Descriptions, Reviews, Etc.
Publisher Description:
In a seventeenth-century English landscape populated with towering political and philosophical figures like Hobbes, Harrington, Cromwell, Milton, and Locke, William Penn remains in many ways a man apart. Yet despite being widely neglected by scholars, he was a sophisticated political thinker
who contributed mightily to the theory and practice of religious liberty in the early modern Atlantic world.

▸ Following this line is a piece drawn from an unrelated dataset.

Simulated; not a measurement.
{"property": "adsorption energy", "adsorbate": "FNO", "adsorbate_name": "nitrosyl fluoride", "adsorbate_formula": "FNO", "surface": "α-cristobalite SiO₂(101) with 4.9 single silanols per nm²", "series": ["Adsorption of fluorinating gases on α-cristobalite SiO₂(101) with 4.9 single silanols per nm², changing the gas", "Adsorption of FNO on the metals, nitrides and oxides that meet in selective deposition, changing the surface"], "definition": "The energy of the slab with one adsorbate, less those of the relaxed clean slab and the free adsorbate, so that a negative one means binding. It has no zero-point, thermal or spin–orbit term.", "method": "Plane-wave PAW DFT in our DFT code, with a dipole correction and Gaussian smearing of 0.01 eV, extrapolated to none. r²SCAN+rVV10 relaxed the slabs at a cutoff of 570 eV with the Γ point. rev-vdW-DF2, RPBE-D3, HSE06-D3 and ωB97M-V are self-consistent single points on those structures, at 510 eV (570 for ωB97M-V). D3 is the dftd3 library's, with zero damping for RPBE and Becke–Johnson damping for HSE06. VASP 6.6.1 repeated the main single points at 600 eV, from two starts of the spins and with a free moment. The free adsorbate is in a box, at Γ. Our DFT code's cutoffs are the middle of a smooth edge, and its single points have its search for lower electronic states. The slab's runs have no spin, and that with the adsorbate was tested for a magnetic state.", "slab": "The slab was cut from the bulk crystal, with two sheets of tetrahedra. Its lowest layers are held at the bulk's places, and their cut bonds are capped with H. Its top was annealed with the learned potential PET-MAD-S 1.6, and r²SCAN+rVV10 then chose among several forms. Its cell has 64 O, 32 Si and 16 H, and one adsorbate on one side, which is 0.61 per nm².", "search": "The learned potential PET-MAD with D3 proposed poses from 80 starts and 24 further moves. DFT took a few steps in 10 trials, and went on to relax 4. The search was for the whole molecule, and didn't look for its reactions, whose products may lie much lower. Starts were put in contact, so a barrier may lie between the gas and a structure here.", "known_errors": "Against 14 measured energies of small molecules on hydroxylated silica, r²SCAN+rVV10 failed our check. It missed them by 0.51 eV on average (95% of their mean), mostly binding too strongly, and changes between like cases by 0.30 eV (326%). The other methods' errors in the energies were 83% in rev-vdW-DF2, 78% in RPBE-D3, 101% in HSE06-D3 and 93% in ωB97M-V. All but one of those cases set a powder against the best site of a small patch of glass, which has deep hollows and strained Si. They leave out additions across a Si–O bond, by a rule made after the first results. On quartz, the one crystal, r²SCAN+rVV10's error was 5%. None of those adsorbates had F. In 76 adsorptions of molecules on silicon and, less often, its oxide and nitride, mostly weak ones, the mean differences from our values corrected to CCSD(T) were 8% (0.05 eV) for r²SCAN+rVV10, 10% for rev-vdW-DF2, 12% for ωB97M-V, 15% for RPBE-D3 and 17% for HSE06-D3. In 70 random cases, two searches that were at least as thorough as this one differed by over 0.05 eV in five (by up to 1.2 eV, or about 50%), and in a sixth only one of them found a minimum with the molecule whole. So a lower structure is missed in a few per cent or more. In 25 cases, 1.3 to 2 times the area moved the energy by 0.02 eV on average (1%), and 0.19 at most. In 27 cases on nine crystalline faces, a slab half as thick again moved it by 0.01 eV on average (1%) and 0.08 at most, but on rutile TiO₂(110) the thickness moved it by up to 0.3 eV (12%).", "adsorption_energy_eV": {"r²SCAN+rVV10": -0.54, "rev-vdW-DF2": -0.46, "RPBE-D3": -0.35, "HSE06-D3": -0.43, "ωB97M-V": -0.47, "r²SCAN+rVV10 in VASP": -0.54}, "agreement": "The 5 functionals agree on the sign. They span 0.19 eV, or 35% of r²SCAN+rVV10's value.", "log10_of_the_desorption_rate_per_s": {"about": "Only an estimate, which takes the binding energy for the barrier. Its prefactor of 1e16 per second is assumed, and could be off by two or three powers of ten. Each 0.1 eV of error in the energy is about another, and r²SCAN+rVV10 mostly binds too strongly, so the true rate is probably higher, and may lie outside the range. A reaction may come first.", "150 °C": {"r²SCAN+rVV10": 10, "range_over_the_functionals": [10, 12]}, "300 °C": {"r²SCAN+rVV10": 11, "range_over_the_functionals": [11, 13]}}, "in_r²SCAN+rVV10": {"geometry": {"about": "A bond here is a distance within 0.4 Å of the sum of two covalent radii, or 0.3 Å with H.", "binding": "No atom of it is within bonding distance of the surface. It accepts 2 hydrogen bonds.", "hydrogen_bonds_ang": [{"surface O–H···F": 1.73}, {"surface O–H···F": 1.77}], "height_of_its_lowest_O_over_the_outermost_O_ang": 1.1, "its_most_changed_bonds_free_and_adsorbed_ang": {"F–N": [[1.538, 1.716]], "N–O": [[1.127, 1.103]]}, "largest_move_in_the_slab_but_for_H_ang": {"O": 0.44}, "shortest_distance_to_its_periodic_images_ang": 10.74}, "parts_of_the_energy_eV": {"straining_the_slab": 0.24, "straining_the_adsorbate": 0.16, "joining_the_two_in_those_shapes": -0.94}, "rVV10's_term_within_the_whole_eV": -0.12, "bader_charges_e": {"net_on_the_adsorbate's_atoms": -0.01, "at_its_closest_bonds_before_and_after": {"surface H (which had bonds to 1 O)": [0.62, 0.65], "adsorbate F (which had bonds to 1 N)": [-0.39, -0.53]}}, "dipole_of_the_free_adsorbate_debye": 1.75, "shift_of_the_vacuum_level_on_adsorption_eV": -0.23, "vibrations": {"about": "Harmonic and unscaled. The slab is fixed. Modes against the surface are rough, and those under 100 cm⁻¹ aren't listed.", "free_per_cm": [1940, 781, 519], "adsorbed_per_cm": [2080, 641, 411, 210, 159, 128], "change_of_zero_point_energy_on_adsorption_eV": 0.04}, "structure": {"about": "In Å, from the slab's nearest atom, with z along the outward normal.", "cell_ang": [[12.857, 0.0, 0.0], [-2.052, 12.692, 0.0], [0.0, 0.0, 25.0]], "adsorbate": ["F 1.26 -0.80 0.88", "N 1.57 -2.46 1.19", "O 0.73 -3.06 0.81"], "nearest_atoms_of_the_slab": ["H 0.00 0.00 0.00", "H 2.54 0.18 0.13", "O 3.32 -2.86 -0.59", "O -0.53 0.46 -0.68", "O 3.23 0.78 -0.18", "H 4.21 -2.62 -0.30", "O -0.93 -4.02 -1.65", "O 0.21 -1.66 -2.14", "O 1.59 -3.82 -2.32", "Si 0.11 -3.21 -2.58", "Si -0.63 -0.27 -2.12", "Si 3.14 -3.45 -2.10"]}}, "orbital_levels_from_the_vacuum_eV": {"about": "A thin slab's edges differ from a thick crystal's, and may be those of either face. An empty level within 1.2 eV of the vacuum is left out.", "r²SCAN+rVV10": {"clean_slab_over_the_whole_zone": {"highest_filled": -8.31, "lowest_empty": -1.59}, "free_adsorbate": {"highest_filled": -8.61, "lowest_empty": -4.56}, "with_the_adsorbate_on_the_mesh": {"highest_filled": -7.89, "lowest_empty": -5.31, "shares_of_those_on_the_adsorbate": [0.0, 0.96]}}, "HSE06": {"clean_slab_over_the_whole_zone": {"highest_filled": -9.17, "lowest_empty": -1.4}, "free_adsorbate": {"highest_filled": -9.52, "lowest_empty": -3.9}, "with_the_adsorbate_on_the_mesh": {"highest_filled": -8.78, "lowest_empty": -4.67, "shares_of_those_on_the_adsorbate": [0.0, 0.97]}}}, "runs_below": "They are those on the slab with its adsorbate, and any that ran out of memory. The references' had like inputs, and are left out with their warnings. The first steps were stopped after six on purpose, which our DFT code can call a failure.", "run_times": ["search for poses with the learned potential PET-MAD-S 1.6.0 and D3 (115 atoms): 1,168 s on 16 vCPUs (AMD EPYC).", "r²SCAN+rVV10 first steps from several poses in our DFT code, 3 runs (115 atoms): 143 to 310 s each on 8 vCPUs (AMD EPYC).", "r²SCAN+rVV10 relaxation in our DFT code, 4 runs (115 atoms): 68 to 304 s each on 8 vCPUs (AMD EPYC, Intel Xeon).", "r²SCAN+rVV10 forces at displaced structures, for vibrations, in our DFT code (115 atoms): 666 s on 8 vCPUs (AMD EPYC).", "r²SCAN+rVV10 single point in our DFT code, 2 runs (115 atoms): 118 to 196 s each on 8 vCPUs (AMD EPYC).", "rev-vdW-DF2 and RPBE single points in our DFT code (115 atoms): 25 s on 8 vCPUs (AMD EPYC).", "HSE06 single point in our DFT code (115 atoms): 18 s on one H200.", "ωB97M-V single point in our DFT code (115 atoms): 20 s on one H200."]}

In this long-awaited intellectual biography of William Penn, Andrew R. Murphy presents a nuanced portrait of this remarkable entrepreneur, philosopher, Quaker, and politician.

Liberty, Conscience, and Toleration focuses on the major political episodes that attracted William Penn's sustained attention as a political thinker and actor: the controversy over the Second Conventicle Act, the Popish Plot and Exclusion Crisis, the founding and settlement of Pennsylvania, and the
contentious reign of James II. Through a careful examination of writings published in the midst of the religious and political conflicts of Restoration and Revolutionary England, Murphy contextualizes the development of Penn's thought in England and America, illuminating the mutual interconnections
between Penn's political thought and his colonizing venture in America.

An early advocate of representative institutions and religious freedom, William Penn remains a singular figure in the history of liberty of conscience. His political theorizing provides a window into the increasingly vocal, organized, and philosophically sophisticated tolerationist movement that
gained strength over the second half of the seventeenth century. Not only did Penn attempt to articulate principles of religious liberty as a Quaker in England, but he actually governed an American polity and experienced firsthand the complex relationship between political theory and political
practice. Murphy's insightful analysis shows Penn's ongoing significance to the broader study of Anglo-American political theory and practice, ultimately pointing scholars toward a new way of understanding the enterprise of political theory itself.